The answer must be every record below, reproduced exactly.

## Dataset entries

....

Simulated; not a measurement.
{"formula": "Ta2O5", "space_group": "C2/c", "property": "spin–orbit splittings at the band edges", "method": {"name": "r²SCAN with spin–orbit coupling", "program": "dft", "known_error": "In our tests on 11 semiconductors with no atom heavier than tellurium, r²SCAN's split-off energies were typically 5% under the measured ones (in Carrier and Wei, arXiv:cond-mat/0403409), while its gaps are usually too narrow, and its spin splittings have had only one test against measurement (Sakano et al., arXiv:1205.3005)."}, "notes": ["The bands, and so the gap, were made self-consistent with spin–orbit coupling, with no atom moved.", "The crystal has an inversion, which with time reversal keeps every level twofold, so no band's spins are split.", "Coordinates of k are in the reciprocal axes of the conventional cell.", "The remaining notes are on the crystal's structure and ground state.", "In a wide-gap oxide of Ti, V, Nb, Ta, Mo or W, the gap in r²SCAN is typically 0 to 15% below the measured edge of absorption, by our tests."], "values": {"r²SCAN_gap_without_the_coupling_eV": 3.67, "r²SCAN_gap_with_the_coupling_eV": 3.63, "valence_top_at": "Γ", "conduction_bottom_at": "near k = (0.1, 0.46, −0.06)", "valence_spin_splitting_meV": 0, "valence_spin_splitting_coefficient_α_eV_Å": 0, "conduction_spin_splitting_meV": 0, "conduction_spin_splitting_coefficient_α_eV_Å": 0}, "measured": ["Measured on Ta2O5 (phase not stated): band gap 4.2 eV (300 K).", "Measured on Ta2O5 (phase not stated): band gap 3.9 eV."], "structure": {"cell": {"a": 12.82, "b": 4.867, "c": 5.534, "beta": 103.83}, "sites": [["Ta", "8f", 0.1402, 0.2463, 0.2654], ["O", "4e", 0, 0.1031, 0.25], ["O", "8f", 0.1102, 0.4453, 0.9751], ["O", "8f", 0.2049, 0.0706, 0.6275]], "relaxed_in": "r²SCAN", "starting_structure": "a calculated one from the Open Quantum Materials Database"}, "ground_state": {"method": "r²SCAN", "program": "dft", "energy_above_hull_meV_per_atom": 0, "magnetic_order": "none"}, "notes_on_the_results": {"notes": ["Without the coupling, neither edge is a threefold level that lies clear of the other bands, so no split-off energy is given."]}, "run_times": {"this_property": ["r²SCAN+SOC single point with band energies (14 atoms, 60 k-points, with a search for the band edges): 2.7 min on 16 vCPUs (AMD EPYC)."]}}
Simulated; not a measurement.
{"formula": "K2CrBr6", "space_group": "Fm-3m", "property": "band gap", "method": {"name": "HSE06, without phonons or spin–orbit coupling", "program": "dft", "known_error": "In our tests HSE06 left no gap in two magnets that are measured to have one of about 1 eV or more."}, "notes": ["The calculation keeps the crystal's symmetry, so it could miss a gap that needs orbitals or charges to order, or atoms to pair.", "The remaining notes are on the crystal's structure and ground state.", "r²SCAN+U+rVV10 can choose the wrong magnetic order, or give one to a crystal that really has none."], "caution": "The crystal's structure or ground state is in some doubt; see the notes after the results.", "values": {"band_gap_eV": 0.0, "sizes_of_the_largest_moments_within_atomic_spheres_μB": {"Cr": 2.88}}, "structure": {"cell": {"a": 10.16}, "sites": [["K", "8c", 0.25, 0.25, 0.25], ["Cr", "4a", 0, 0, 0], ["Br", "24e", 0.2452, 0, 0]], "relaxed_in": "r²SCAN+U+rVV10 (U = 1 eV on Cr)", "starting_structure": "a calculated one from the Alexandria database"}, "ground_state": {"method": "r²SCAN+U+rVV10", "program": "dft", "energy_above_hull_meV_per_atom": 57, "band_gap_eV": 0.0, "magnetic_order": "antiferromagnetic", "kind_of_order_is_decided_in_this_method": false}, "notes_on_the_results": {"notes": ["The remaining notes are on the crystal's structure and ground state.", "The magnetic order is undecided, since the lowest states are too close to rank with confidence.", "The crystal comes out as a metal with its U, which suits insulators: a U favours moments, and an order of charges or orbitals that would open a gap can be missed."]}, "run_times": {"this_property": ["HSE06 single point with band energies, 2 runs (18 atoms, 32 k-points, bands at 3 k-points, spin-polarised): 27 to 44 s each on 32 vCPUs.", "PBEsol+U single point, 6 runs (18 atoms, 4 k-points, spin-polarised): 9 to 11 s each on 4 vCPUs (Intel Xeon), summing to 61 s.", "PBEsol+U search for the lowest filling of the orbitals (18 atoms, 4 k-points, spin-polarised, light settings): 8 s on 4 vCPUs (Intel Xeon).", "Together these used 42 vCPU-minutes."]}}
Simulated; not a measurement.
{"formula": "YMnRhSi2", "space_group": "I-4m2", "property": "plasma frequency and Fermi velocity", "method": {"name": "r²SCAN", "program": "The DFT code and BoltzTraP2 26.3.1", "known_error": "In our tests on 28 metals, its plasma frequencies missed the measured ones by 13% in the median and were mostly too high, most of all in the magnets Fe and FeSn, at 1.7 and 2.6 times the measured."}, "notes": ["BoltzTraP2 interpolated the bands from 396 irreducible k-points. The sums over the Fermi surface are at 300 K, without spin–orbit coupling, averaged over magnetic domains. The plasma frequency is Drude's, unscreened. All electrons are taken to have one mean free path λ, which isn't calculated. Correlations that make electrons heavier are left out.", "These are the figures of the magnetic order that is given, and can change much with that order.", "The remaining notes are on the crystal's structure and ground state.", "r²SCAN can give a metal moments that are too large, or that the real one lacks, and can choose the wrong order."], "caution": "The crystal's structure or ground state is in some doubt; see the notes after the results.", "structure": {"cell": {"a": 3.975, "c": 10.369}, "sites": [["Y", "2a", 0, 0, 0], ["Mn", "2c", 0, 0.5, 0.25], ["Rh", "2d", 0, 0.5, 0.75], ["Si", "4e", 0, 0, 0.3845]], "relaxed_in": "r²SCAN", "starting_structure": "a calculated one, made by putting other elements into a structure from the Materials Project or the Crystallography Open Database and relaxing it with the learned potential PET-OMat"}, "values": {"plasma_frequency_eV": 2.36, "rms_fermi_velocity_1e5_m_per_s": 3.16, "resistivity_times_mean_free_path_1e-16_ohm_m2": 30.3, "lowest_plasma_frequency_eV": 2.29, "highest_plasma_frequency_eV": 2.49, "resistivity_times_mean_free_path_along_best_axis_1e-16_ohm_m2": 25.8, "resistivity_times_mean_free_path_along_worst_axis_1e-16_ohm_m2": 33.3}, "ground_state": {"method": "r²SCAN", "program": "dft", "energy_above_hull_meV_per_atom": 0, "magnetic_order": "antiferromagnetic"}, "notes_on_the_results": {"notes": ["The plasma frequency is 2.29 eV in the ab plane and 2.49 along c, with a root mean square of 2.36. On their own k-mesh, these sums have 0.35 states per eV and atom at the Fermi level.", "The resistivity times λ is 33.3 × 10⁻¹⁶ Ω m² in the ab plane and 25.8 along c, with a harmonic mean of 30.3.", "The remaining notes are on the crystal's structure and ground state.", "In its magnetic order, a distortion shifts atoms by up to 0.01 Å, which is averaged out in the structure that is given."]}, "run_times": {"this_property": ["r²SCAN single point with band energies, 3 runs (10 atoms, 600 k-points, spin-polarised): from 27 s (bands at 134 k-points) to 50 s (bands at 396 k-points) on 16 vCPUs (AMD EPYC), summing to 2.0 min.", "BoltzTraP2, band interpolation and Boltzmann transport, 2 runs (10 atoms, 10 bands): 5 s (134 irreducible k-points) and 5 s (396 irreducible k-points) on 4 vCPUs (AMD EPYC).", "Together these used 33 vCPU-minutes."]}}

....

## Result of the exercise
Simulated; not a measurement.
{"formula": "Ta2O5", "space_group": "C2/c", "property": "spin–orbit splittings at the band edges", "method": {"name": "r²SCAN with spin–orbit coupling", "program": "dft", "known_error": "In our tests on 11 semiconductors with no atom heavier than tellurium, r²SCAN's split-off energies were typically 5% under the measured ones (in Carrier and Wei, arXiv:cond-mat/0403409), while its gaps are usually too narrow, and its spin splittings have had only one test against measurement (Sakano et al., arXiv:1205.3005)."}, "notes": ["The bands, and so the gap, were made self-consistent with spin–orbit coupling, with no atom moved.", "The crystal has an inversion, which with time reversal keeps every level twofold, so no band's spins are split.", "Coordinates of k are in the reciprocal axes of the conventional cell.", "The remaining notes are on the crystal's structure and ground state.", "In a wide-gap oxide of Ti, V, Nb, Ta, Mo or W, the gap in r²SCAN is typically 0 to 15% below the measured edge of absorption, by our tests."], "values": {"r²SCAN_gap_without_the_coupling_eV": 3.67, "r²SCAN_gap_with_the_coupling_eV": 3.63, "valence_top_at": "Γ", "conduction_bottom_at": "near k = (0.1, 0.46, −0.06)", "valence_spin_splitting_meV": 0, "valence_spin_splitting_coefficient_α_eV_Å": 0, "conduction_spin_splitting_meV": 0, "conduction_spin_splitting_coefficient_α_eV_Å": 0}, "measured": ["Measured on Ta2O5 (phase not stated): band gap 4.2 eV (300 K).", "Measured on Ta2O5 (phase not stated): band gap 3.9 eV."], "structure": {"cell": {"a": 12.82, "b": 4.867, "c": 5.534, "beta": 103.83}, "sites": [["Ta", "8f", 0.1402, 0.2463, 0.2654], ["O", "4e", 0, 0.1031, 0.25], ["O", "8f", 0.1102, 0.4453, 0.9751], ["O", "8f", 0.2049, 0.0706, 0.6275]], "relaxed_in": "r²SCAN", "starting_structure": "a calculated one from the Open Quantum Materials Database"}, "ground_state": {"method": "r²SCAN", "program": "dft", "energy_above_hull_meV_per_atom": 0, "magnetic_order": "none"}, "notes_on_the_results": {"notes": ["Without the coupling, neither edge is a threefold level that lies clear of the other bands, so no split-off energy is given."]}, "run_times": {"this_property": ["r²SCAN+SOC single point with band energies (14 atoms, 60 k-points, with a search for the band edges): 2.7 min on 16 vCPUs (AMD EPYC)."]}}
Simulated; not a measurement.
{"formula": "K2CrBr6", "space_group": "Fm-3m", "property": "band gap", "method": {"name": "HSE06, without phonons or spin–orbit coupling", "program": "dft", "known_error": "In our tests HSE06 left no gap in two magnets that are measured to have one of about 1 eV or more."}, "notes": ["The calculation keeps the crystal's symmetry, so it could miss a gap that needs orbitals or charges to order, or atoms to pair.", "The remaining notes are on the crystal's structure and ground state.", "r²SCAN+U+rVV10 can choose the wrong magnetic order, or give one to a crystal that really has none."], "caution": "The crystal's structure or ground state is in some doubt; see the notes after the results.", "values": {"band_gap_eV": 0.0, "sizes_of_the_largest_moments_within_atomic_spheres_μB": {"Cr": 2.88}}, "structure": {"cell": {"a": 10.16}, "sites": [["K", "8c", 0.25, 0.25, 0.25], ["Cr", "4a", 0, 0, 0], ["Br", "24e", 0.2452, 0, 0]], "relaxed_in": "r²SCAN+U+rVV10 (U = 1 eV on Cr)", "starting_structure": "a calculated one from the Alexandria database"}, "ground_state": {"method": "r²SCAN+U+rVV10", "program": "dft", "energy_above_hull_meV_per_atom": 57, "band_gap_eV": 0.0, "magnetic_order": "antiferromagnetic", "kind_of_order_is_decided_in_this_method": false}, "notes_on_the_results": {"notes": ["The remaining notes are on the crystal's structure and ground state.", "The magnetic order is undecided, since the lowest states are too close to rank with confidence.", "The crystal comes out as a metal with its U, which suits insulators: a U favours moments, and an order of charges or orbitals that would open a gap can be missed."]}, "run_times": {"this_property": ["HSE06 single point with band energies, 2 runs (18 atoms, 32 k-points, bands at 3 k-points, spin-polarised): 27 to 44 s each on 32 vCPUs.", "PBEsol+U single point, 6 runs (18 atoms, 4 k-points, spin-polarised): 9 to 11 s each on 4 vCPUs (Intel Xeon), summing to 61 s.", "PBEsol+U search for the lowest filling of the orbitals (18 atoms, 4 k-points, spin-polarised, light settings): 8 s on 4 vCPUs (Intel Xeon).", "Together these used 42 vCPU-minutes."]}}
Simulated; not a measurement.
{"formula": "YMnRhSi2", "space_group": "I-4m2", "property": "plasma frequency and Fermi velocity", "method": {"name": "r²SCAN", "program": "The DFT code and BoltzTraP2 26.3.1", "known_error": "In our tests on 28 metals, its plasma frequencies missed the measured ones by 13% in the median and were mostly too high, most of all in the magnets Fe and FeSn, at 1.7 and 2.6 times the measured."}, "notes": ["BoltzTraP2 interpolated the bands from 396 irreducible k-points. The sums over the Fermi surface are at 300 K, without spin–orbit coupling, averaged over magnetic domains. The plasma frequency is Drude's, unscreened. All electrons are taken to have one mean free path λ, which isn't calculated. Correlations that make electrons heavier are left out.", "These are the figures of the magnetic order that is given, and can change much with that order.", "The remaining notes are on the crystal's structure and ground state.", "r²SCAN can give a metal moments that are too large, or that the real one lacks, and can choose the wrong order."], "caution": "The crystal's structure or ground state is in some doubt; see the notes after the results.", "structure": {"cell": {"a": 3.975, "c": 10.369}, "sites": [["Y", "2a", 0, 0, 0], ["Mn", "2c", 0, 0.5, 0.25], ["Rh", "2d", 0, 0.5, 0.75], ["Si", "4e", 0, 0, 0.3845]], "relaxed_in": "r²SCAN", "starting_structure": "a calculated one, made by putting other elements into a structure from the Materials Project or the Crystallography Open Database and relaxing it with the learned potential PET-OMat"}, "values": {"plasma_frequency_eV": 2.36, "rms_fermi_velocity_1e5_m_per_s": 3.16, "resistivity_times_mean_free_path_1e-16_ohm_m2": 30.3, "lowest_plasma_frequency_eV": 2.29, "highest_plasma_frequency_eV": 2.49, "resistivity_times_mean_free_path_along_best_axis_1e-16_ohm_m2": 25.8, "resistivity_times_mean_free_path_along_worst_axis_1e-16_ohm_m2": 33.3}, "ground_state": {"method": "r²SCAN", "program": "dft", "energy_above_hull_meV_per_atom": 0, "magnetic_order": "antiferromagnetic"}, "notes_on_the_results": {"notes": ["The plasma frequency is 2.29 eV in the ab plane and 2.49 along c, with a root mean square of 2.36. On their own k-mesh, these sums have 0.35 states per eV and atom at the Fermi level.", "The resistivity times λ is 33.3 × 10⁻¹⁶ Ω m² in the ab plane and 25.8 along c, with a harmonic mean of 30.3.", "The remaining notes are on the crystal's structure and ground state.", "In its magnetic order, a distortion shifts atoms by up to 0.01 Å, which is averaged out in the structure that is given."]}, "run_times": {"this_property": ["r²SCAN single point with band energies, 3 runs (10 atoms, 600 k-points, spin-polarised): from 27 s (bands at 134 k-points) to 50 s (bands at 396 k-points) on 16 vCPUs (AMD EPYC), summing to 2.0 min.", "BoltzTraP2, band interpolation and Boltzmann transport, 2 runs (10 atoms, 10 bands): 5 s (134 irreducible k-points) and 5 s (396 irreducible k-points) on 4 vCPUs (AMD EPYC).", "Together these used 33 vCPU-minutes."]}}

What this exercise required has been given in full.